Before you decide on the plants you are going to buy, you should plan the accommodations they are to receive once you get them home. If you live in a house or an apartment with exposures on all sides, it’s best to try to plan your arrangement around a south-facing window. A southern exposure gets the most sun, an eastern one next most, then west, with the north-facing windows getting the least. As we have said, not all plants need direct sunlight; some actually are bothered by it, but whereas you can always provide shade in a sunny window, it is harder to try to induce the sun to shine into your north windows in the dead of winter. Therefore as a starter use a southern exposure. Of course, a bay window on the south side of the house is the perfect answer to an indoor gardener’s dream. Here you get the sun almost all day long.
Plants grown in sunny windows, and that includes almost all of the flowering varieties, will tend to turn their blossoms and foliage toward the sun. Since you are growing plants at home for the enjoyment of those in the house rather than passers-by who might look in the window, it is wise to turn the pots every day or two so that the flowers won’t grow in a completely lopsided manner.

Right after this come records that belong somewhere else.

Simulation summary

Experiment gives CdS (P63mc) a band gap of 2.42 eV (wurtzite, at Γ).
Q: What does GW (G₀W₀@LDA) give for hexagonal CdS?
A: The calculated VBM–CBM gap is 2.03 eV.

Task: estimate the DFT (PBEsol) result for ordered CdS0.25Se0.75 (Cm).
Answer: cell volume per atom 27.1 Å^3/atom

Q: What does PET-OMat-S (machine-learned potential) give for ordered MgTe0.25Se0.75 (P-43m)?
A: The Voigt–Reuss–Hill shear modulus is 14.26 GPa, the isotropic Young's modulus in the Voigt–Reuss–Hill (VRH) scheme is 38.40 GPa, the C11 is 53.21 GPa, the C12 is 35.75 GPa and the C44 is 19.82 GPa.

Task: estimate the PBE+D4 result for Al3P2As (Imm2).
Answer: lowest optical phonon frequency at Γ (imaginary shown as negative) 109.2 cm⁻¹

Task: estimate the PET-OMat-S (machine-learned potential) result for BaMnPb2 (I4/mmm) (remark: not the ground state).
Answer: C44 7.80 GPa, Poisson's ratio ν_H in the Hill approximation 0.319, polycrystalline longitudinal elastic wave velocity v_l 2.279 km s⁻¹, aggregate shear-wave velocity V_S 1.175 km s⁻¹ and Debye temperature from elastic constants 121.2 K

Task: estimate the MACE-MPA-0 (machine-learned potential) result for Hf2IrNbO8 (Cmm2).
Answer: cell volume per atom 12.3 Å^3/atom

Q: What does DFT (PBE) give for ordered Ge0.5Si0.5O2 (P21) (+3% strain applied along the [100] axis)?
A: The calculated VBM–CBM gap is 3.97 eV.

Q: What does DFT (r2SCAN) give for Cr2MnO4 (I41md) (remark: doubtful: it includes the strain energy of another functional's geometry)?
A: The heat of formation is -2.36 eV/atom.

Task: estimate the PBE+U+D3(BJ) result for AuCu3OS (R3m) (remark: doubtful: it relaxed to a cell whose proportions differ from the given one's by over 8%).
Answer: cell volume per atom 17.2 Å^3/atom

Task: estimate the DFT (PBEsol) result for ordered Ga0.5Al0.5As (P3m1).
Answer: calculated E_g (direct) 0.520 eV

Q: What does rev-vdW-DF2 give for BrINi (R3m)?
A: The heat of formation is -0.49 eV/atom.

Q: What does DFT (PBEsol) give for MgFeF4 (Cmmm) (-2.25% uniaxial strain along [001], other dimensions held) (remark: without LO-TO splitting)?
A: The highest optical phonon frequency at Γ is 526 cm⁻¹.

Task: estimate the SevenNet-l3i5+D3(BJ) (machine-learned potential) result for Al2LaLuO6 (P4/mmm) (remark: without LO-TO splitting).
Answer: highest optical phonon frequency at Γ 847 cm⁻¹

Experiment gives SiO2 (P41212) a = 4.971, c = 6.928 Å (α-cristobalite) and a density of 2.26 g/cm³ (cristobalite, X-ray density, phase in fly ash sintered at 1200 C, X-ray diffraction).
Task: estimate the DFT (PBEsol) result for α-cristobalite SiO2 (P41212).
Answer: cell parameter a 5.047 Å, c-axis lattice parameter 7.037 Å, calculated density 2.226 g/cm^3, mean nearest-neighbor separation 1.620 Å and smallest separation between any silicon atom and another atom 1.620 Å

Q: What does DFT (PBE) give for BaNi2P2 (I4/mmm) (+2% biaxial strain in the (001) plane, other dimensions held)?
A: The mean nearest-neighbor separation is 2.508 Å, the minimum distance from Ba to its nearest neighbors is 3.452 Å and the longest center-to-vertex distance in the Ba coordination polyhedron is 4.036 Å.

Measurements on unstrained La (hexagonal, P63/mmc) find a density of 6.15 g/cm³.
Task: estimate the DFT (PBEsol) result for hcp La (P63/mmc) (+2.4% strain applied along the [11-20] axis).
Answer: cell parameter a 3.675 Å, c-axis lattice parameter 5.896 Å, calculated density 6.605 g/cm^3 and strain averaged over the two transverse directions -0.541 %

We said earlier that many plants will grow without direct sun. That is true, but no plant will grow without light. Light is one of the essentials to the synthesis or process of plant growth. If you want, you can keep a Snake Plant or a pot of English Ivy in the dim recesses of a back hall for a short time, but even these hardy specimens won’t last too long under these conditions. You will note that first their leaves will lose their luster, then the plants themselves will begin to droop and the leaves to drop off, and eventually, no matter how you feed and water them, they will die.